Text shown
• • • • •

Now "dirty bombs" are not to be trifled with. But before the cheering for heroes of US law enforcement drowns out all other sounds, it is worth looking closely at what Mr Ashcroft said, why he may have said it, and why now.

According to the attorney general, Abdullah al-Mujahir, also known as José Padilla, was detained after arriving in the US from Pakistan. He was, said Mr Ashcroft, "exploring a plan to build and explode a radiological dispersion device, or dirty bomb, in the US". He added that the US had "multiple, independent and corroborating sources" that Mr al-Mujahir was associated with al-Qa'ida and "involved in planning future terrorist attacks on innocent American civilians".

The impression left by Mr Ashcroft was that American civilians were in imminent danger from one of the most deadly combinations of dangerous materials known to man. And, nine months since the terrorist attacks on the US, the administration is surely justified in taking every precaution to avert further atrocities. Mr al-Mujahir may indeed have presented such a threat.

Yet the US track record of identifying "known terrorists" is far from reproachless – as its flawed extradition requests to Britain, not to mention the hundreds of suspects still detained without charge at Guantanamo Bay, show. And it is hard to separate the timing of yesterday's dread disclosure from the rather more prosaic, if less physically threatening, turf wars raging between the CIA and the FBI over who knew what, and when, before 11 September. President Bush meanwhile has his back to the wall over charges that he was briefed on specific terrorist dangers back in August.

No one doubts "dirty bombs" are lethal and should on no account be used – but neither should they be misused.

• • • • •

The problem
List every person mentioned by name in the article about the "dirty bomb" arrest, including both names for the one who is also known by another.

• • • • •

Simulation summary

Formula & Space group & Case & Method & Remark & Result & lab value \\
\hline
In$_{2}$PtAg & P4/mmm & - & LAK & - & electronic density of states near the Fermi level (within about 0.2 eV) 0.296 states/eV per atom & - \\
Ge$_{3}$S$_{3}$Se$_{2}$Te & P3m1 & - & DFT (r2SCAN) & - & electronic density of states near the Fermi level (within about 0.2 eV) 0.291 states/eV per atom & - \\
BaCuZn$_{2}$Ga & Imm2 & - & DFT-PBEsol & - & lowest optical-branch frequency at the BZ center (negative for an imaginary mode) 26.58 cm⁻¹ & - \\
Sr2CuZnO4 & P4/mmm & - & DFT-PBEsol & - & atomic volume 15.6 Å3/atom & - \\
Mg2CdZnS4 & Cm & - & HISS & - & calculated energy band gap 3.92 eV & - \\
orthorhombic tin monosulfide & Pnma & (001) in-plane biaxial strain of -1.5% & DFT (r2SCAN) & - & atomic volume 25.3 Å3/atom & unstrained SnS (Pnma): volume 24.31 Å³/atom (diffraction) \\
CsAgAu$_{2}$Se$_{2}$ & C2/m & - & hybrid DFT (HSE06) & - & calculated direct band gap 2.704 eV & - \\
V$_{2}$B$_{3}$ & Cmcm & (001) in-plane biaxial strain of -1% & hybrid DFT (HSE06) & - & atomic volume 8.0 Å3/atom & unstrained V2B3 (Cmcm): volume 8.41 Å³/atom (diffraction) \\
Cu3Sn & P63/mmc & +3% biaxial strain in the (11-20) plane, other dimensions held & DFT (r2SCAN) & without LO-TO splitting & highest-frequency Γ mode without LO–TO splitting 187 cm⁻¹ & - \\
CoGaSn & F$\bar{4}$3m & - & DFT (r2SCAN) & - & density 8.095 g/cm3; mean nearest-neighbour distance 2.545 Å; lattice parameter a 5.877 Å; ⟨d$_{NN}$⟩ (Co site, 8-fold coordination) 2.545 Å & - \\
Mn$_{2}$Co$_{3}$RuSn$_{2}$ & Fmmm & - & MACE-MPA-0 (machine-learned potential) & - & ΔH$_{f}$ -0.02 eV per atom & - \\
W$_{4}$Se$_{3}$S$_{3}$Te$_{2}$ & P1 & - & DFT (LDA) & - & direction-averaged hole mass m$_{h}$ (harmonic mean) 0.921 mₑ & - \\
Sr$_{2}$Bi$_{2}$O$_{7}$ & Imma & uniaxially strained by -0.8% along [001] & CHGNet 0.3.0 (machine-learned potential) & - & elastic strain energy 0.389 meV atom⁻¹; applied uniaxial stress (σ > 0 for tension) -0.988 GPa & - \\
In$_{2}$Al$_{3}$As$_{4}$Bi & R3m & - & DFT-PBEsol & without LO-TO splitting & highest-frequency Γ mode without LO–TO splitting 352 cm⁻¹ & - \\
V$_{2}$NbCN$_{2}$ & Imm2 & - & DFT-PBEsol & - & θ$_{D}$ from the mean sound velocity 752.3 K & - \\
lithium hafnium chloride & R$\bar{3}$ & uniaxially strained by -2% along [11$\bar{2}$0] & rVV10 & - & lowest optical-branch frequency at the BZ center (negative for an imaginary mode) 83.04 cm⁻¹ & - \\
Pt8PdAu3 & C2/m & - & optB88-vdW & - & electronic density of states near the Fermi level (within about 0.4 eV) 1.209 states/eV per atom & - \\
MgWF$_{6}$ & Fm$\bar{3}$m & - & MS-PBEl & - & atomic volume 15.7 Å3/atom & - \\
MgMnO$_{2}$ & P4/mmm & - & r2SCAN+rVV10 & not the ground state & calculated energy band gap 0.23 eV & - \\
Hg$_{2}$Zn$_{3}$STe$_{4}$ & R3m & - & PET-OMAD-S+D3(BJ) (machine-learned potential) & - & G$_{H}$ 15.06 GPa; Young's modulus (Voigt–Reuss–Hill average) 41.21 GPa; elastic stiffness constant C$_{11}$ 74.02 GPa; elastic stiffness constant C$_{12}$ 36.64 GPa; elastic stiffness constant C$_{13}$ 38.31 GPa; elastic stiffness constant C$_{33}$ 99.57 GPa & - \\
MgY$_{2}$SiO$_{6}$ & R$\bar{3}$ & - & DFT-PBEsol & - & elastic stiffness constant C$_{44}$ 56.77 GPa; Poisson's ratio (Hill) 0.314; polycrystalline longitudinal sound velocity 7.163 km s⁻¹; polycrystalline transverse sound velocity 3.731 km s⁻¹; θ$_{D}$ from the mean sound velocity 572.9 K & - \\
C38-type manganese aluminum germanide & - & at 15 gigapascals & DFT (LDA) & - & electronic density of states near the Fermi level (within about 0.2 eV) 0.600 states/eV per atom; spin polarization near E$_{F}$ -38.87 %; maximum local spin moment 1.788 Bohr magnetons & MnAlGe (Cu2Sb type, P4/nmm) at ambient pressure: ordered moment 1.7 μB (for Mn, M(I) site) \\
Li2Ga2STe3 & C2 & - & DFT-PBEsol & - & bulk modulus K 33 GPa & - \\
Sn4AsI5 & C2/m & - & hybrid DFT (HSE06) & - & lowest optical-branch frequency at the BZ center (negative for an imaginary mode) -44.24 cm⁻¹ & - \\
BaRh$_{2}$Ga$_{3}$ & P6/mmm & - & hybrid DFT (HSE06) & - & ΔH$_{f}$ -0.65 eV per atom & - \\
Cu3BiS4 & I-42m & - & DFT (r2SCAN) & - & electronic density of states near the Fermi level (within about 0.2 eV) 0.611 states/eV per atom & - \\
InCuOS & R$\bar{3}$m & - & DFT-PBEsol & - & bulk modulus K 113 GPa & - \\
Zr$_{2}$OS & P6$_{3}$/mmc & - & MACE-MPA-0 (machine-learned potential) & - & bulk modulus K 181 GPa & - \\
CdZnSi2Sb4 & I-4 & - & SCAN+rVV10 & - & ΔH$_{f}$ 0.08 eV per atom & - \\
BeHgZnS$_{3}$ & Imm2 & - & DFT (r2SCAN) & without LO-TO splitting & highest-frequency Γ mode without LO–TO splitting 540 cm⁻¹ & - \\
AgScGeS$_{4}$ & I$\bar{4}$ & - & mBJ & - & calculated direct band gap 2.131 eV & - \\
Fr$_{2}$PIBr$_{4}$ & I4mm & - & DFT-PBEsol & - & calculated energy band gap 2.13 eV & - \\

• • • • •

Answer to this exercise
- Mr Ashcroft
- Abdullah al-Mujahir, also known as José Padilla
- President Bush